Wynne says no tax hikes needed to balance books
Premier Kathleen Wynne promises no new taxes.
Nov. 4, 2016
By Robert Benzie
Read her lips: no new taxes.
That was the message from Premier Kathleen Wynne on Friday despite a controversial accounting change that will make it more challenging for the Liberals to balance the books next year as promised.
“We’re not going to raise taxes on middle-class families,” Wynne told the Globe and Mail’s Robert Fife in a fireside chat at the Ontario Economic Summit in Niagara-on-the-Lake.
“We’re not going to do anything that is going to harm people who are just feeling the benefits of some of the recovery.”
Her comments came the Financial Accountability Office warned that auditor general Bonnie Lysyk’s decision to no longer consider government co-sponsored pension funds as assets would affect the bottom line.

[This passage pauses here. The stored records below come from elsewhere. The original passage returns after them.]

## CoNi3Si8 in Pm-3m, (111) surface, no spin
RPBE results
surface energy: 1.0 J/m2

## Ba3Ca2Si2N6(110) slab in C2/c
r2SCAN results
surface energy: 0.8 J/m2

## Nb5Se2S2(20-1) slab in C2/m
r2SCAN results
surface energy: 0.8 J/m2

## Ba8La15CrO32(10-11) slab in R-3m
r2SCAN results
remark: may be polar
surface energy: 1.0 J/m2

## Cu2GeSeS2(001) slab in Cc
r2SCAN results
remark: may be polar
surface energy: 0.4 J/m2

## Ag7CuMg16Ga8Te32(103) slab in I-42m
r2SCAN results
surface energy: 0.5 J/m2

## Zr3Zn2O in P4132, (221) surface
r2SCAN results
surface energy: 1.7 J/m2

## SrLa2Ta2N6(001) slab in I4/mmm
r2SCAN results
surface energy: 1.0 J/m2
DFT results

## Hf₁₂O₂₃ in Cm, monoclinic
DFT (r2SCAN) results
total magnetic moment per atom: 0.00 μ_B/atom

## Sc₂ZrN₃ in P3̄m1, trigonal
DFT (r2SCAN) results
total magnetic moment per atom: 0.00 μ_B/atom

fluorinated bixbyite In2O3(111), with 3.4 bridging F per nm², after adsorbing 0.6 HF per nm², reaction HF(g) → HF(surface, split or whole), 1.78 nm² cell
functional: rev-vdW-DF2//r2SCAN+rVV10
remark: not checked against measurements
ΔEr averaged over coverage from 0 to this value: -1.07 eV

{"formula": "GaAlS3", "sg": "C2/m", "case": "(001) surface, 20.6 Å film", "xc": "HSE06@PBE", "calculated smallest direct gap [eV]": 2.470}
{"formula": "SiO2 (silicon(IV) oxide)", "sg": "I-4, no. 82", "case": "neutral V_O (site 1 of 2), supercell size: 36 atoms, chemical potential limit: O-rich", "xc": "DFT (PBEsol)", "defect formation energy [eV]": 5.3}
{"formula": "Pt2Ge3(100) slab", "sg": "Pnma, no. 62", "case": "thickness t = 8.2 Å", "xc": "r2SCAN meta-GGA", "remark": "doubtful: it includes the strain energy of another functional's geometry", "surface energy [J/m2]": 1.8}
{"formula": "SnSi2Ge3", "sg": "P3m1, no. 156", "case": "neutral O_i, 24-atom simulation cell", "xc": "r2SCAN meta-GGA", "density of states within about 0.4 eV of the Fermi level [states/eV per atom]": 0.048}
hybrid DFT (HSE06) run on Cs₂KRbHg₂Te₂ [P4₂22] finished: enthalpy of mixing ΔH_mix from the P4222 end members CsRbHgTe and CsKHgTe = 6.316 meV/atom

Simulation summary

LaOCl in R-3m by r²SCAN -> volume 23.5 Å³ per atom [measured: LaOCl (P4/nmm): volume 19.46 Å³/atom (diffraction)]
MoAsTe in P63/mmc by the Wannier-Mott model (on r²SCAN's masses and permittivity) -> exciton Bohr radius (Wannier-Mott model) 22.2 Å, excitonic binding energy EB from the Mott–Wannier model 0.019 eV
ordered Te2I0.5Br0.5 in C2/m by rev-vdW-DF2 -> volume 34.8 Å³ per atom
MoOBr4 in I4 by r²SCAN+D4 -> total magnetic moment per atom 0.00 μB per atom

First-principles data

| formula | space group | case | theory | remark | result |
|---|---|---|---|---|---|
| SrCaSnGeSe4 | P1 | - | r2SCAN+rVV10 | doubtful: the cells may differ in a second way, such as a distortion that only some of them made, so their differences needn't come from the stated change | theoretical band gap Eg 1.7 eV |
| ScF3 | Pm-3m | -2% uniaxial strain along [110] | MACE-MPA-0 (machine-learned potential) | - | E_strain 1.441 meV per atom; σ (uniaxial, tension positive) -1.349 GPa |
| Li3MgTl4 | P-4m2 | - | PET-OMAD-S (machine-learned potential) | - | minimum optical phonon frequency ω_min at the Γ point (imaginary modes negative) -40.73 cm⁻¹ |
| Al7PBi2Sb4 | R3m | - | AK13 | - | theoretical band gap Eg 0.6 eV |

First-principles data

r²SCAN run on Ti5CrSb2 in I4/mcm finished: orbital-resolved DOS at E_F for Ti 3d (eV⁻¹ per Ti atom) = 0.92, orbital-resolved DOS at E_F for Cr 3d (eV⁻¹ per Cr atom) = 0.48, orbital-resolved DOS at E_F for Sb 5s (eV⁻¹ per Sb atom) = 0.008, orbital-resolved DOS at E_F for Sb 5p (eV⁻¹ per Sb atom) = 0.064
r²SCAN run on Sc6IrSb2 in P-62m finished: orbital-resolved DOS at E_F for Sc 3d (eV⁻¹ per Sc atom) = 0.68, orbital-resolved DOS at E_F for Ir 5d (eV⁻¹ per Ir atom) = 0.24, orbital-resolved DOS at E_F for Sb 5s (eV⁻¹ per Sb atom) = 0.008, orbital-resolved DOS at E_F for Sb 5p (eV⁻¹ per Sb atom) = 0.058
r²SCAN run on CaY2SnN in P4/mmm finished: orbital-resolved DOS at E_F for Ca 3d (eV⁻¹ per Ca atom) = 0.26, orbital-resolved DOS at E_F for Y 4d (eV⁻¹ per Y atom) = 0.74, orbital-resolved DOS at E_F for Sn 5s (eV⁻¹ per Sn atom) = 0.008, orbital-resolved DOS at E_F for Sn 5p (eV⁻¹ per Sn atom) = 0.082, orbital-resolved DOS at E_F for N 2p (eV⁻¹ per N atom) = 0.038
r2SCAN+rVV10 run on Ta2PtSe4S2 in C2/m finished: orbital-resolved DOS at E_F for Pt 5d (eV⁻¹ per Pt atom) = 0.090, orbital-resolved DOS at E_F for Ta 5d (eV⁻¹ per Ta atom) = 0.32, orbital-resolved DOS at E_F for Se 4p (eV⁻¹ per Se atom) = 0.058, orbital-resolved DOS at E_F for S 3p (eV⁻¹ per S atom) = 0.059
Calculated properties

- Hf2InN (space group R-3m): DFT-HSE06 Debye characteristic temperature from elastic data 353.4 K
Simulation summary

When F on O's site next to Ga on In's site in bixbyite In2O3 in Ia-3 (charge +1, on the In site with 6 O at 2.13 to 2.23 Å) is calculated with r2SCAN meta-GGA, the Bader charge of one In atom 4.4 Å from the defect center is 1.94 e.
When a surface In atom (bonded to 3 P, and to Cl of the adsorbate; 0.3 Å below the adsorbate-free surface's top heavy atom) beside the adsorbed product of the step HfCl4 → HfCl3* + Cl* on bare InP(110) (coverage 0.68 per nm²) is calculated with r2SCAN on r2SCAN+rVV10 geometries (remark: the product may have lower forms), the Bader atomic charge q(In) in the electronic ground state is 1.09 e and the atoms-in-molecules (AIM) charge on In with the core vacancy present and its charge counted is 1.27 e.
We ran r2SCAN on r2SCAN+rVV10 geometries on a surface In atom (bonded to 4 O, and to N of the adsorbate; 1.1 Å below the adsorbate-free surface's top heavy atom) beside intact adsorbed Hf(NMe2)4 on clean surface of InGaZnO4 in the amorphous phase (coverage 0.86 per nm²) (remark: one small patch, and a learned potential made the glass; partly dissociated, with a bond stretched by over 18%) and found that its Bader atomic charge q(In) in the electronic ground state is 1.82 e and its atoms-in-molecules (AIM) charge on In with the core vacancy present and its charge counted is 2.23 e.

Lysyk - who, like all her predecessors dating back to 2001, counted the province’s stake in the Ontario Public Service Employees’ Union Pension Plan and the Ontario Teachers’ Pension Plan as assets last year - announced the accounting change last month.
The move, which is questioned by some experts, would effectively eliminate $10.7 billion in government assets.
On Thursday, the Financial Accountability Office said the change would mean a $5.2-billion deficit in 2016-17 and a $2.6-billion shortfall the following fiscal year.
Wynne’s government has been forecasting a $4.3-billion deficit for 2016-17 before returning to a surplus in 2017-18 in time for the June 2018 election.
The premier insisted the government will still balance the books on scheduled and promised a revised road map toward that when Finance Minister Charles Sousa tables the fall economic statement later this month.
Despite Friday’s pledge, Ontario consumers will still soon face some new levies, though these have been known for months.
As part of the government’s push to curb greenhouse gas emissions that contribute to climate change, gasoline prices will jump by 4.3 cents a litre in January and the average monthly natural gas bill with rise by $5 a household.